Now about where you're at right now. It's good to see you were able to borrow some from her other shoe to complete the cut off one. However at this time the photoshop filters need to go. When compositing, technique comes first and then "creativity" second. Drop all of the processing and effects until you get it looking realistic, and then you can pile on however many tacky filters your heart desires. Until then, try and get something real looking.


*BONUS:WORKING WITH BLENDING MODES. The majority of the blending modes deal with the relations of darkness and lightness of pixels (obviously it gets more complex than that, but we're speaking generally). We'll use Multiply as an example. It works by treating the brightness of a pixel as it's opacity (with black being %100 opaque and white being %0). With multiply is a group of other blending modes, Colour Burn and Linear burn to name a couple, which blend the pixels differently, but the general difference is that they treat the colour differently (you can find specific info on each one in tutorials). However the effects they have may be a bit to heavy for you. So your natural move is to lower the opacity of the layer. WRONG. Think of it this way.

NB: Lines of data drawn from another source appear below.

DFT results

Calculations on cubic perovskite SrNbO3 [Pm-3m] with DFT-PBEsol yield a crystallographic density Dx of 5.874 g/cc, an average nearest-neighbour interatomic distance of 2.172 Å, a unit-cell edge length a of 4.013 Å and an average distance from the Nb site to its 6 nearest neighbors of 2.006 Å. When SrNbO3 (Pm-3m) is measured, a = 4.02 Å (cubic perovskite).
With DFT (LDA), we obtain for h-boron nitride [P63/mmc] (uniaxial strain ∥ [1-100]: -1.5%) a volume per atom of 9 Å^3/atom. Measurements on unstrained BN (P63/mmc) find a volume of 9.04 Å³/atom (diffraction).
Calculations on ScInO3 [R32] (+3% biaxial strain in the (0001) plane, other dimensions held) with DFT-PBE yield an effective mass of electrons of 0.31 m_e.
With PET-OMAD-S (machine-learned potential), we obtain for rutile titanium(IV) oxide [P42/mnm] (+2.4% biaxial (100) strain at constant perpendicular cell length) a strain-induced change in total energy of 18.71 meV/atom and a direction-averaged in-plane stress σip (positive for tension) of 11.59 GPa.
Calculations on ordered PbS0.5Te0.5 [C2/m] (+3% [001] uniaxial strain, lateral dimensions fixed) with DFT-PBEsol yield a hole effective mass (harmonic mean over directions) of 0.134 m_e, a strain-induced change in total energy of 6.789 meV/atom and a uniaxial stress σ (positive in tension) of 2.423 GPa.
Calculations on a 2D slab of plumbous oxide (under an in-plane biaxial strain of +1.5%) with HSE06@PBE yield a calculated smallest valence-to-conduction band gap at the same k-point of 3.952 eV.
Calculations on Hf3InN4 [Pm-3m] with DFT-PBE yield a softest optical mode frequency at q = 0 (negative if unstable) of 118.2 cm-1.
With DFT-r2SCAN, we obtain for As2Fe2K [I4/mmm] (uniaxial strain ∥ [100]: -0.5%) a net magnetization of 0.5 μB per atom.
Calculations on CaHf2O6Pb [Amm2] with DFT-PBEsol yield a volume per atom of 13 Å^3/atom.
With PW91, we obtain for cubic strontium dichloride a calculated smallest valence-to-conduction band gap at the same k-point of 5.668 eV. In the lab, it shows a band gap of 7.5 eV (Cl K and L2).
With DFT-PBEsol, we obtain for Ti6Ni16Ge7 [Fm-3m] (+3.6% biaxial strain in the (110) plane, other dimensions held) a near-Fermi-level density of states (DOS, window half-width ≈ 0.4 eV) of 0.773 states/eV per atom, a strain-induced change in total energy of 40.58 meV/atom and a direction-averaged in-plane stress σip (positive for tension) of 13.30 GPa.
Calculations on a 2D slab of Al2As3Bi2Br3 with DFT (LDA) (remark: doubtful) yield an EA of 4.3 eV.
aqueous cleavage of the B-N bond of B(OH)2-NHBH2 (a cluster model of boron nitride) by water, associative mechanism, in pure water, 3 extra water molecules treated explicitly; DLPNO-CCSD(T)/CBS//B3LYP-D4 plus ωB97M-V/SMD solvation (remark: this method missed its lab check; a lower path may exist); Gibbs energy of activation at 25 °C taken as the largest increase from the reactants or any preceding minimum 113.5 kJ/mol; lg(k/s⁻¹) per bond from Eyring theory in pure H2O at 25 °C -7.1
the aqueous cleavage of the Si-C bond of Si(OH)3-CH3 (a cluster model of a low-k organosilicate) by OH⁻ with N(CH3)4⁺, 3 further explicit waters, etchant at 1 mol/L, its parts already together, associative path; ωB97M-V/SMD//B3LYP-D4 (remark: this method missed its lab check; B3LYP-D4 and ωB97M-V disagree, so the saddle may be misplaced); Gibbs energy of activation at 25 °C taken as the largest increase from the reactants or any preceding minimum 125.2 kJ/mol; log10 of the pseudo-first-order Eyring rate constant per bond in s⁻¹ at 25 °C and 1 mol/L preassociated etchant -9.1
aqueous cleavage of the Si-N bond of SiF3-NHSiH3 (a cluster model of silicon nitride) by water (helped by acetic acid), explicit solvation by 3 further H2O, 1 mol dm⁻³ etchant, associative mechanism as an alternative to the lowest route found; ωB97M-V/SMD//B3LYP-D4 (remark: this method missed its lab check; rough, as a constrained structure stands in for a saddle; ωB97M-V's Si-N barriers are far below those from measured etch rates); Gibbs energy of activation at 25 °C taken as the largest increase from the reactants or any preceding minimum 24.9 kJ/mol
Si–H oxidation in Si(SiH$_{3}$)$_{2}$(OH)–H (Si model cluster) by HO$_{2}$⁻(aq), 3 extra explicit H2O, [etchant] = 1 M, multistep oxidation pathway; DLPNO-CCSD(T)/CBS//B3LYP-D4 plus ωB97M-V/SMD solvation (remark: this method missed its lab check); Gibbs energy of activation at 25 °C taken as the largest increase from the reactants or any preceding minimum 52.2 kJ/mol; log10 of the per-bond transition state theory rate in s⁻¹ at 25 °C in 1 M etchant 3.7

Computed values

amorphous Hf59Zr29Ta7Si5 oxide / r²SCAN with HSE06's shift (remark: a learned potential made the glass) / calculated Tauc bandgap Eg 5.17 eV / n (λ = 633 nm) 2.096
amorphous Se42Te28Ge21As9 / r²SCAN (remark: a learned potential made the glass) / DC dielectric constant 12.0
amorphous Si61Mg39 oxynitride with 33% N / HSE06 (remark: a learned potential made the glass) / calculated Eg including tail states 4.34 eV
amorphous SnO2-In2O3-MgO (22.7 mol% In2O3 and 11 mol% MgO, balance SnO2) / r²SCAN with HSE06's shift (remark: a learned potential made the glass) / n (λ = 633 nm) 2.087
amorphous Si54Ca46 oxide / r²SCAN with HSE06's shift (remark: a learned potential made the glass) / calculated Tauc bandgap Eg 6.41 eV / n (λ = 633 nm) 1.626
amorphous Ta58Pb31Al11 oxide / r²SCAN (remark: a learned potential made the glass) / DC dielectric constant 17.5
amorphous In2O3-GeO2-Ga2O3 (46.2 mol% GeO2 and 3.8 mol% Ga2O3, balance In2O3) / r²SCAN with HSE06's shift (remark: a learned potential made the glass) / n (λ = 633 nm) 2.011
amorphous MgO-doped La2O3 (23 mol% MgO) / r²SCAN with HSE06's shift (remark: a learned potential made the glass) / calculated Tauc bandgap Eg 4.91 eV / n (λ = 633 nm) 2.083
amorphous SiO2-MgO-Al2O3 (31.2 mol% MgO and 7.5 mol% Al2O3, balance SiO2) / a learned potential / ρ 2.505 g cm⁻³ / atomic density (N) 75.03 atoms/nm³ / mean cation coordination number 4.234
amorphous Bi2O3-Nb2O5-TiO2 (22 mol% Nb2O5 and 16.5 mol% TiO2, balance Bi2O3) / r²SCAN+rVV10 (remark: a learned potential made the glass) / ρ 7.266 g cm⁻³ / modulus of elasticity in tension 50.5 GPa / mean cation coordination number 5.38 / mean bond distance 2.181 angstrom / formation energy per atom -1.99 eV per atom
amorphous SiO2-Al2O3-TiO2 (21.2 mol% Al2O3 and 7.3 mol% TiO2, balance SiO2) / r²SCAN (remark: a learned potential made the glass) / formation energy per atom -2.974 eV per atom
amorphous Si29Sr27B24Ti20 oxide / r²SCAN (remark: a learned potential made the glass) / DC dielectric constant 9.09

First-principles data

Compound, Symmetry, System, measured, Method, Calculated electronic band gap [eV]
cubic strontium germanide (Sr2Ge), No. 225, "-1.5% strain along the [111] axis, no transverse cell relaxation", -, AM05, 0.51
monoclinic intermetallic ScHf2Zr2, No. 12, -, -, rev-vdW-DF2, 0.00
tetragonal intermetallic Sc2Al3, No. 83, -, -, HSE06, 0.00
La2P, Pnnm, -, -, HSE12s, 0.00
tetragonal rhodium platinum nickel germanide (RhPtNi2Ge2), No. 99, -, -, HSE06, 0.00
tetragonal lithium niobium oxide (Li3NbO4), No. 139, P = 1.5 GPa, -, HSE06, 2.59
monoclinic intermetallic TaAu5, No. 12, -, -, HSE06, 0.00
rhombohedral Bi2Te3, No. 166, under uniaxial strain of -1.5% in the [11-20] direction, "unstrained Bi2Te3 (rhombohedral tetradymite, R-3m): band gap = 0.15 eV (spectroscopy)", RS-DDH, 0.68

When ZrHfN2O (No. 8) is calculated with DFT-r2SCAN, the average volume per atom is 12.0 Å³ per atom. When ZrVCSn (No. 156) is calculated with PET-OMat-S (machine-learned potential), the average volume per atom is 19.5 Å³ per atom. When CSi5 (No. 187) (+1% equibiaxial strain in (0001)) is calculated with GFN1-xTB (tight binding), the average volume per atom is 18.5 Å³ per atom. We ran SevenNet-0 (machine-learned potential) on Pb2SeTe (No. 26) and found that its average volume per atom is 34.4 Å³ per atom. We ran DFT-PBE on AuInO (No. 67) (at p = 3 GPa) and found that its average volume per atom is 20.0 Å³ per atom. When InNdLi2 (No. 225) is calculated with PET-OMat-S (machine-learned potential) (remark: not the ground state), the average volume per atom is 21.5 Å³ per atom. We ran DFT-PBEsol on Sc5YN6 (No. 164) and found that its average volume per atom is 11.7 Å³ per atom. When Co2PtAl (Pmmm) (+0.8% biaxial strain in the (100) plane) is calculated with DFT-PBEsol, the average volume per atom is 12.4 Å³ per atom.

{"formula": "monoclinic PbCaBa2Te4", "sg": "P2/m", "xc": "r2SCAN", "remark": "without LO-TO splitting", "highest Γ-point phonon frequency [1/cm]": 163}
Computed values

* Th2Zr2N3 [No. 12], neutral N vacancy (V_N), under nitrogen-rich conditions: r2SCAN meta-GGA ΔEf 4.1 eV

The content of the layer itself exists before everything else, and is there. Photoshop then takes that content and run it through it's blending mode, and then it applies it into the document. The way the Opacity and Fill slider differ, is at what point in this process it changes things. Fill is short for Fill Opacity, the fill being of course the actual content in the layer. This slider changes the content BEFORE it goes through the blending mode. The Opacity slider changes the opacity of the layer AFTER everything has been done. So to preserve the effects of a blending mode, but to tone it down a bit, lower the Fill slider NOT the Opacity slider.

That was a lot of writing, and I'm far too tired to revise it right now for grammatical errors. I hope I was clear enough and that you get something good out of what I've said. It's a long road, but you'll get there.